User:ABaso (WMF)/Dev Summit 2018 full extract

From mediawiki.org

This is the expanded extract (refer to the condensed extract, where you can also see other extracts) for Adam Baso for the Wikimedia Developer Summit 2018.

Structure Most Things with Schema.org

[edit]

Can we standardize template parameters so as to maximize findability on discovery platforms like search engines, voice assistants, and social media?

The future of digital information will likely be brokered by major platform providers such as Google, Apple, Amazon, Microsoft, and a few international equivalents and social networks. We’re thankful for the hard work of small and large intermediaries extending the Wikimedia movement’s reach, even as we seek to identify pathways on these platforms for consumers to join our movement.

Today, these platform providers mine a considerable amount of information from Wikipedia and Wikidata, as well as other sister projects. The sophistication of platform providers in extracting unstructured, semi-structured, and ontological constructs is advancing...and isn’t going to stop...yet we could help them, their users, and our users solve problems better through adoption of the open standard Schema.org into Wikipedia pages mapped with templates and, ideally, federated and synchronized Wikidata properties (exported for machine consumption in the widely used JSON-LD format).

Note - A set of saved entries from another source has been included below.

Machine-learning estimates for real and hypothetical materials (not simulated directly).

With ML-r²SCAN, we obtain for Ir2Si on InP(110) an interfacial energy of 0.81 J m-2.
Calculations on Mg2Cu on 4H-SiC (0001) with ML-r²SCAN yield an interfacial energy of 1.46 J m-2.
With ML-r²SCAN, we obtain for RhSi on GaN (0001) an interfacial energy of 1.56 J m-2.
With ML-r²SCAN, we obtain for PdTe on c-BN (110) an interfacial energy of 3.40 J m-2.
With ML-r²SCAN, we obtain for Pt7Cu on GaAs (100) an interfacial energy of -0.18 J m-2.
Calculations on Rh2Ge on GaP (100) with ML-r²SCAN yield an interfacial energy of 0.64 J m-2.
Calculations on Nb3Rh on Ge (110) with ML-r²SCAN yield an interfacial energy of 0.49 J m-2.
With ML-r²SCAN, we obtain for Y5Ge3 on diamond(001) an interfacial energy of 3.54 J m-2.
With ML-r²SCAN, we obtain for IrSn2 on InGaP2 (110) an interfacial energy of 0.85 J m-2.
With ML-r²SCAN, we obtain for Ni3Sn4 on O-terminated diamond (110) an interfacial energy of 0.99 J m-2.
With ML-r²SCAN, we obtain for YIr on AlGaN2 (10-10) an interfacial energy of 0.23 J m-2.
With ML-r²SCAN, we obtain for NiAl on CdS (0001) an interfacial energy of 0.87 J m-2.
With ML-r²SCAN, we obtain for MnB on Si(111) an interfacial energy of 2.22 J m-2.
Calculations on ReB2 on ZnTe (001) with ML-r²SCAN yield an interfacial energy of 2.80 J m-2.
Calculations on RhSi on H-terminated diamond (111) with ML-r²SCAN yield an interfacial energy of 0.67 J m-2.
With ML-r²SCAN, we obtain for TiFe on Si (110), with segregated Zr an interfacial energy of 0.24 J m-2.
With ML-r²SCAN, we obtain for NbB on InGaAs2 (001) an interfacial energy of 1.49 J m-2.
With ML-r²SCAN, we obtain for Ca on β-Ga2O3 (-201) an interfacial energy of -6.42 J m-2.
Calculations on ErH2 on ZnO(000-1) with ML-r²SCAN yield an interfacial energy of -5.36 J m-2.
With ML-r²SCAN, we obtain for ScGa on ZnSe (001) an interfacial energy of -0.97 J m-2.
With ML-r²SCAN, we obtain for Sc5Si3 on β-Ga2O3 (100) an interfacial energy of -3.91 J m-2.
With ML-r²SCAN, we obtain for IrGe on diamond (110) an interfacial energy of 4.00 J m-2.
With ML-r²SCAN, we obtain for CrP2 on ZnO (000-1) an interfacial energy of 0.88 J m-2.
With ML-r²SCAN, we obtain for Ta5Si3 on diamond (110) an interfacial energy of 4.12 J m-2.
Calculations on Nb3Pt on Si (110), with segregated In with ML-r²SCAN yield an interfacial energy of 0.51 J m-2.
With ML-r²SCAN, we obtain for Y3Au2 on AlAs (110) an interfacial energy of -0.69 J m-2.
Calculations on Sb on c-BN (110) with ML-r²SCAN yield an interfacial energy of 3.42 J m-2.
With ML-r²SCAN, we obtain for Tb on ZnTe(001) an interfacial energy of -2.08 J m-2.
With ML-r²SCAN, we obtain for AuPb3 on ZnO (000-1) an interfacial energy of 0.86 J m-2.
Calculations on Zr3Au on diamond (111) with ML-r²SCAN yield an interfacial energy of 2.51 J m-2.
With ML-r²SCAN, we obtain for Ta2AlC on Cd2SeTe (001) an interfacial energy of 0.35 J m-2.
Calculations on AuCu3 on ZnSe(001) with ML-r²SCAN yield an interfacial energy of 1.01 J m-2.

Properties predicted by machine learning for real and hypothetical materials.

When Mg3ZnCd4S8 (space group P1) is calculated with ML-r²SCAN+rVV10, the bulk modulus is 64 GPa.
When Au3PtPd5Sc (space group C2/m) is calculated with ML-r2SCAN meta-GGA, the bulk modulus is 172 GPa.
We ran ML-r2SCAN meta-GGA on Tb2C3N6 (space group R-3c) and found that its bulk modulus is 81 GPa.
We ran ML-r2SCAN meta-GGA on Cu7Ag6 (space group R-3m) and found that its bulk modulus is 123 GPa.
We ran ML-r2SCAN meta-GGA on AlMgY3SrO8 (space group Amm2) and found that its bulk modulus is 159 GPa.
When K4TiO4 (space group P-1) is calculated with ML-r2SCAN meta-GGA, the bulk modulus is 37.9 GPa.
We ran ML-r2SCAN meta-GGA on AgNiCa4 (space group C2/c) and found that its bulk modulus is 27.9 GPa.
We ran ML-r²SCAN+rVV10 on V2CaO6 (space group C2/m) and found that its bulk modulus is 52 GPa.
When ZrSc4CrSi8Ni8 (space group Immm) is calculated with ML-r2SCAN meta-GGA, the bulk modulus is 156 GPa.
We ran ML-r2SCAN meta-GGA on Ge2SeO5 (space group P-1) and found that its bulk modulus is 26.5 GPa.
We ran ML-r²SCAN+rVV10 on Bi4Tc2Cu3K3O12 (space group Cmc21) and found that its bulk modulus is 57 GPa.
We ran ML-r2SCAN meta-GGA on SnPdTi2 (space group P4/mmm) and found that its bulk modulus is 131 GPa.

compound & functional & remark & result \\
\hline
LaLuO3/Ba0.5Sr0.5HfO3 heterostructure, (001) orientation, at the in-plane lattice constant of BaSnO3 & an ML model of a dielectric-dependent hybrid+SOC & this method failed a lab check & CBM of Ba0.5Sr0.5HfO3 relative to LaLuO3 -1.35 eV \\
SrTiO3/Ba0.5Sr0.5Hf0.5Ge0.5O3 heterostructure, (001) orientation, at the in-plane lattice constant of Ba0.5Ca0.5Sn0.75Ti0.25O3 & an ML model of a dielectric-dependent hybrid+SOC & this method failed a lab check & CBM of Ba0.5Sr0.5Hf0.5Ge0.5O3 relative to SrTiO3 2.70 eV \\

Surrogate-model predictions for known or invented materials (not calculations)

SSc2SeTe3Zn2 in I4mm, No. 107, temperature: 300 by ML-r²SCAN+rVV10 → Tr(κL)/3 of the isotopically pure material at 300 K (BTE, r2SCAN functional) 3.3 W/(m·K)
CrP3O6 in P213, temperature: 300 by ML-r²SCAN → Tr(κL)/3 of the isotopically pure material at 300 K (BTE, r2SCAN functional) 1.01 W/(m·K)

formula; space group; theory; maximum clamped-film piezoelectric constant e_31,f [C/m2]
RbMgVO4; P21; ML-DFT-r2SCAN; 0.289
Na3Ge3W2N3O7; #29; ML-DFT-r2SCAN; 0.276
Nb2K5Ge5As3Se2O3; #29; ML-DFT-r2SCAN; 0.132
lanthanum molybdenum selenide La10Mo3Se24; #5; ML-DFT-r2SCAN; 0.38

The benefits could be manifold:

  1. Automata can operate with greater confidence, and Wikipedia will have even better presentation and placement in search engines (including our own) and other data rich experiences.
  2. We provide an opportunity for a more consistent data model for template authors and people/bots filling template values. And the richly defined Schema.org entities provide a good target to reach on all entities represented in the Wikipedia/Wikimedia corpora. A level of standardization reduces duplication of effort and inconsistencies among projects and languages, all the while making it more possible to ensure the critical information is present for readers.
  3. We introduce an easier vector for mobile contribution, which could include simpler data entry, opportunities for gestural or other modes of data mapping and modeling, and so on.
  4. We can elevate an open standard and push its adoption forward while increasing the movement’s standing in the open standards community.
  5. Schema.org compliant data is more easily amenable to machine learning models that cover data structures, the relations between entities, and the dynamics of sociotechnical systems. This applies not only to search automata, but to machine learning models that can be used for a range of practical applications like vandalism detection, coverage analysis, and much more.
  6. This might provide a means for the education sector to educate students about knowledge creation, and data modeling, and more. It might help afford scientists and other practitioners a further standardized way to model the knowledge in their fields more directly on the Wikimedia projects, too.

What would it take to reach a more semantic web on the projects through this mechanism? And can/should this be done in harmony with the existing {{Template}} system?

This session is to discuss the following:

  1. Are we aligned on the benefits, and which ones?
  2. Implementation options. Specifically:
    1. Is it easy to relate the vast majority of existing and proposed Wikidata entity types and properties to existing Schema.org entities and properties?
    2. Can we extend templates so they could be mapped to Schema.org?
      1. Would it be okay to empirically derive the mapping by manual and semi-automated analysis at WMF/WMDE and apply it behind the scenes so as to not introduce extra work for template authors? Would that be sustainable?
      2. Could we make it easy for template authors to mark up their templates for Schema.org compatibility and have some level of enforcement for as much? Could Schema.org attributes and entity types be autosuggested for template creators?
    3. Assuming we can do #1, what would it take to streamline MCR Schema.org data structures or MCR Wikibase property clusters mapped to Schema.org on defined entity types?
    4. Furthermore, if we can do #1 and #2, what’s to prevent us from letting templates as is merely be the interface for Schema.org compliant Wikibase entities and properties (e.g., by duck typing / autosynthesis)?
    5. What are the means by which data could be bidirectionally synchronized between Wikipedia and Wikidata with confidence in a way compatible with patroller expectations? And what storage and event processing would be needed? Can the systems be scaled in a way to accommodate arrival of real-time and increasingly fine grained information?

Understand that this discussion is not about Schema.org’s sameAs field mapping to Wikidata entities, although it’s complementary. Additionally, it is not a suggestion to implement Semantic MediaWiki, although that may (or may not - it hasn’t been a supported Wikimedia technology for a while) be one possible implementation strategy.

It’s possible Wikimedia projects outside of Wikipedia could also adopt this approach, although Wikipedia is the starting point for so many people and machines.

I must acknowledge the earlier and existing efforts and discourse by the WMDE, Wikidata, and WikiCite teams & communities; the Semantic MediaWiki community; Magnus Manske; Andy Mabbett; Dan Brickley (I don’t know Dan); Gabriel Wicke; Yaron Koren; Parsoid; Citoid; DBPedia; and probably numerous others in this space.